The timing for this movie's release could not be better. Our memories are still fresh with Soderbergh's "Contagion," which I still honestly believe was the best movie to come out of the otherwise rotten year of 2011. That picture was praised by many, myself included, for taking an overworked premise and playing it out with a straight-forward, no-nonsense approach. So naturally, we would expect the same from "Side Effects"—except the plot this time concerns the possibly psychological effects of drugs as opposed to a worldwide epidemic. So the movie has a double-pleasure effect, the emphasis depending on which half we are watching at the time. In the beginning, I was appreciating the bold and interesting ways it dealt with the story of a severely depressed woman (Rooney Mara) and the way things spiraled out of control after being subjected to an experimental prescription drug. In the second half—the final thirty minutes, most of all—I was overwhelmed by the fact that the filmmakers had tricked me all along. And the double crosses, twists, and subplot denouements come at us in full force.

Scott Z. Burns, who composed the original screenplay, makes the right choice in how he reveals the answers.
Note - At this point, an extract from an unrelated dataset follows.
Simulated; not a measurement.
{"formula": "Mg3CdTe4", "space_group": "P-43m", "property": "core-level binding energy in X-ray photoemission", "of": {"line": "Te 3d5/2"}, "method": {"name": "HSE06 without the valence electrons' spin–orbit coupling, with a core electron taken out of one atom in a supercell of 32 atoms, and the valence electrons relaxed (ΔSCF)", "program": "dft", "known_error": "In our tests without moments, this calculation in HSE06 put 15 measured lines of elements past Ti too low by 0.4 to 2.8 eV, so only differences between one element's crystals should be set against measurements."}, "notes": ["The hole leaves the supercell charged. The DFT code adds 0.37 eV for its periodic images, with the electrons' permittivity of 5.5 that it gives in r²SCAN.", "Counted from the valence band's top, an energy tells as much of that top as of the atom's charge, and a spectrum that is counted from the Fermi level would lie higher.", "If the valence band's top is mainly of the p states of Te, spin–orbit coupling would raise it, and the energy with it, by tenths of an eV.", "The energies are the calculation's own, with no measured line to set their scale. In the supercell, the DFT code's search for a lower state of the electrons was off. Satellites, vibrations and surfaces are left out.", "The remaining notes are on the crystal's structure and ground state.", "The gap in r²SCAN+rVV10 is typically 20 to 30% too narrow, by our tests.", "With spin–orbit coupling a gap in r²SCAN+rVV10 is usually too narrow, so it needn't be nearer the real one than the gap without."], "structure": {"cell": {"a": 6.458}, "sites": [["Mg", "3c", 0, 0.5, 0.5], ["Cd", "1a", 0, 0, 0], ["Te", "4e", 0.253, 0.253, 0.253]], "relaxed_in": "r²SCAN+rVV10", "starting_structure": "an ordered model of a disordered alloy, made by putting other elements into a structure from the Materials Project or the Crystallography Open Database and relaxing it with the learned potential PET-OMat"}, "values": {"binding_energy_from_the_valence_band_top_eV": 568.45, "counted_from": "the valence band's top"}, "ground_state": {"method": "r²SCAN+rVV10", "program": "dft", "energy_above_hull_meV_per_atom": 2, "magnetic_order": "none"}, "notes_on_the_results": {"notes": ["The same calculation in plain r²SCAN gives 571.39 eV. Part of that difference is the core's own, and alike in all of the element's crystals."]}, "run_times": {"this_property": ["HSE06 single point (8 atoms, 32 k-points): 14 s on 16 vCPUs (AMD EPYC).", "r²SCAN DFPT permittivity and Born charges with their ground state (8 atoms, 5×5×5 k-mesh, 5×5×5 k-mesh for the density and further k-points of its own for the field's response): 15 s on 16 vCPUs (AMD EPYC).", "pydefect, image-charge correction: 1 s on 4 vCPUs (Intel Xeon).", "HSE06 ΔSCF core-level binding energy from a ground state and a spin-polarised core-hole run (32 atoms, 2×2×2 k-mesh): 8.9 min on 32 vCPUs (AMD EPYC).", "r²SCAN+rVV10 single point (8 atoms, 32 k-points): 5 s on 4 vCPUs (Intel Xeon).", "r²SCAN single point (8 atoms, 32 k-points): 6 s on 4 vCPUs (AMD EPYC).", "r²SCAN ΔSCF core-level binding energy from a ground state and a spin-polarised core-hole run (32 atoms, 2×2×2 k-mesh): 44 s on 16 vCPUs (AMD EPYC).", "Together these used 5.1 vCPU-hours."]}}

Frankly, it is ludicrous; it's not something we would believe, if given more than a few minutes to think, could really happen. And if it could, we doubt anybody would try to go through with this scheme (which involves a premeditated murder, double existences, and the stock market) because it is so complicated and there would be so many easier ways, in real life, to pull it off. But Burns smartly gives us the answers one after another and in such close proximity to one another that we do not have time to think about the plausibility (or lack thereof) until the film is over. And by that point, I was so giddily pleased, I did not care. After all, going back to "Vertigo" and the popular comparison of "Side Effects" to Hitchcock, the ending of the 1958 film boasted a secret that was also preposterous and convoluted, yet both movies are so absorbingly told that we swallow up every little point and detail thrown our way.
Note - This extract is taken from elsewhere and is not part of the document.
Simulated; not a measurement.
{"formula": "Ag2InF6", "space_group": "P2_1/c", "property": "electric field gradients and quadrupole couplings", "method": {"name": "r²SCAN", "program": "dft", "known_error": "In our tests on 74 crystals, none a known magnet or with a U, 83 quadrupole couplings lay typically 10% from the measured ones, but small ones can be far off, and in four salts with nearly degenerate d orbitals Fe's Mössbauer splittings were mostly 1.6 to 3 times too large."}, "notes": ["The gradients are for atoms at rest. Vzz is the tensor's principal value of largest size. A coupling is the size of eQVzz/h, for the isotope's tabulated quadrupole moment Q (Stone, IAEA, INDC(NDS)-0833, 2021). A site's number counts its element's sites in the structure's order.", "Spin–orbit coupling is left out, which can move the gradients at and beside In. In our tests it moved some heavy elements' by next to nothing, and Bi's in Bi₂Se₃ by over half.", "The gradients are those of the magnetic state, whose order, uneven filling of the orbitals or slight distortion can give a site a gradient or an asymmetry that the structure's symmetry forbids. Where it makes a site's atoms differ, the largest is given. An NQR line leaves out the hyperfine field of that order, which would split it.", "The remaining notes are on the crystal's structure and ground state.", "Without a U, r²SCAN can turn an insulating oxide or halide with moments into a metal.", "r²SCAN can give a metal moments that are too large, or that the real one lacks, and can choose the wrong order."], "caution": "Some of these results are doubtful; see the notes after them.", "values": {"sites": {"Ag": {"Vzz_1e21_V_per_m2": -9.98, "asymmetry": 0.54}, "In": {"Vzz_1e21_V_per_m2": -6.33, "asymmetry": 0.75, "Vzz_axis": "at 37° to its shortest bond (to F)", "isotope": "115In", "quadrupole_coupling_size_MHz": 118, "highest_NQR_line_MHz": 18.8}, "F1": {"Vzz_1e21_V_per_m2": -10.1, "asymmetry": 0.54}, "F2": {"Vzz_1e21_V_per_m2": -8.18, "asymmetry": 0.63}, "F3": {"Vzz_1e21_V_per_m2": 5.79, "asymmetry": 0.7}}}, "structure": {"cell": {"a": 5.787, "b": 5.429, "c": 10.761, "beta": 121.48}, "sites": [["Ag", "4e", 0.3223, 0.0689, 0.8053], ["In", "2a", 0, 0, 0], ["F", "4e", 0.0133, 0.1454, 0.1866], ["F", "4e", 0.2806, 0.7638, 0.6327], ["F", "4e", 0.3425, 0.1918, 0.0429]], "relaxed_in": "r²SCAN", "starting_structure": "a calculated one from the Alexandria database"}, "ground_state": {"method": "r²SCAN", "program": "dft", "energy_above_hull_meV_per_atom": 59, "magnetic_order": "ferromagnetic", "kind_of_order_is_decided_in_this_method": false}, "notes_on_the_results": {"notes": ["By Löwdin's projections, In's p orbital along the axis of Vzz holds 0.35 electrons, and the two across it 0.32 each on average. These counts move charge from anions to cations, so they compare only between sites with like neighbours, and to about 0.03 electron. In our tests an imbalance of under 0.2 electron followed the gradient poorly.", "At Ag, F1, F2 and F3, a coarser mesh of k-points may change the gradient by up to a quarter, or by 0.04 × 10²¹ V/m² where it is small.", "The remaining notes are on the crystal's structure and ground state.", "Another structure of this formula, one from Alexandria in space group P4_2/mnm, lies 32 meV per atom below the crystal.", "The magnetic order is undecided, since the lowest states are too close to rank with confidence."]}, "run_times": {"this_property": ["r²SCAN single point with electric field gradients, 2 runs (18 atoms, spin-polarised): 65 s (336 k-points) and 94 s (640 k-points) on 16 vCPUs (AMD EPYC).", "r²SCAN single point (18 atoms, 336 k-points, spin-polarised): 68 s on 16 vCPUs (AMD EPYC).", "Together these used 61 vCPU-minutes."]}}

Steven Soderbergh has probably never made a perfect movie (he's made some near-perfect ones, like "Contagion") because he's constantly taking chances. So "Side Effects" has some loose ends, some weaknesses of its own. First and foremost, there are my small problems with the pacing. In the entire 106 minutes, there was never a long stretch where I was bored, but there were some small individual stretches (a few isolated scenes) that started to lose my interest. Example: a scene where the excellent actor Jude Law, as the psychiatrist who prescribes the supposedly mind-altering drugs, is questioned by a state attorney. The dialogue is good, but there's too many dead space, too many static shots, and it goes on for too long. Then there's Thomas Newman's music. A Steven Soderbergh movie always seems to have a sort of avant-garde feel to its soundtrack no matter who composes it. The soundtracks to this film, "Contagion," and another recent Soderbergh film, "Haywire," were all composed by different people, yet sound the same. It's subtle. But frequently, the artsy aspects bubble and pop too much, and the ending theme (which sounds too much like something we'd hear in an African tribal dance) is the only thing that softens an otherwise perfect ending.

Rooney Mara (who along with Jennifer Lawrence, Felicity Jones, and Ellen Page) is among the most interesting of young actresses today, deserves an Academy Award nomination for her (I can give this away) double-edged performance. Jude Law, once again playing a man who gets in trouble when fiddling with drugs, is also in excellent form and I hope he gets special recognition as well. There are other excellent performances (Catherine Zeta-Jones is marvelous as a fellow psychiatrist), but these two run away with the movie. The whole narrative relies upon their actions. And then there is the other big pleasure of watching a Steven Soderbergh movie—just looking at the images. Every shot is and flourished with color and contrast. To touch very lightly on the subject of Soderbergh's decision to retire: "Side Effects" defines brilliantly what we stand to lose in today's cinema.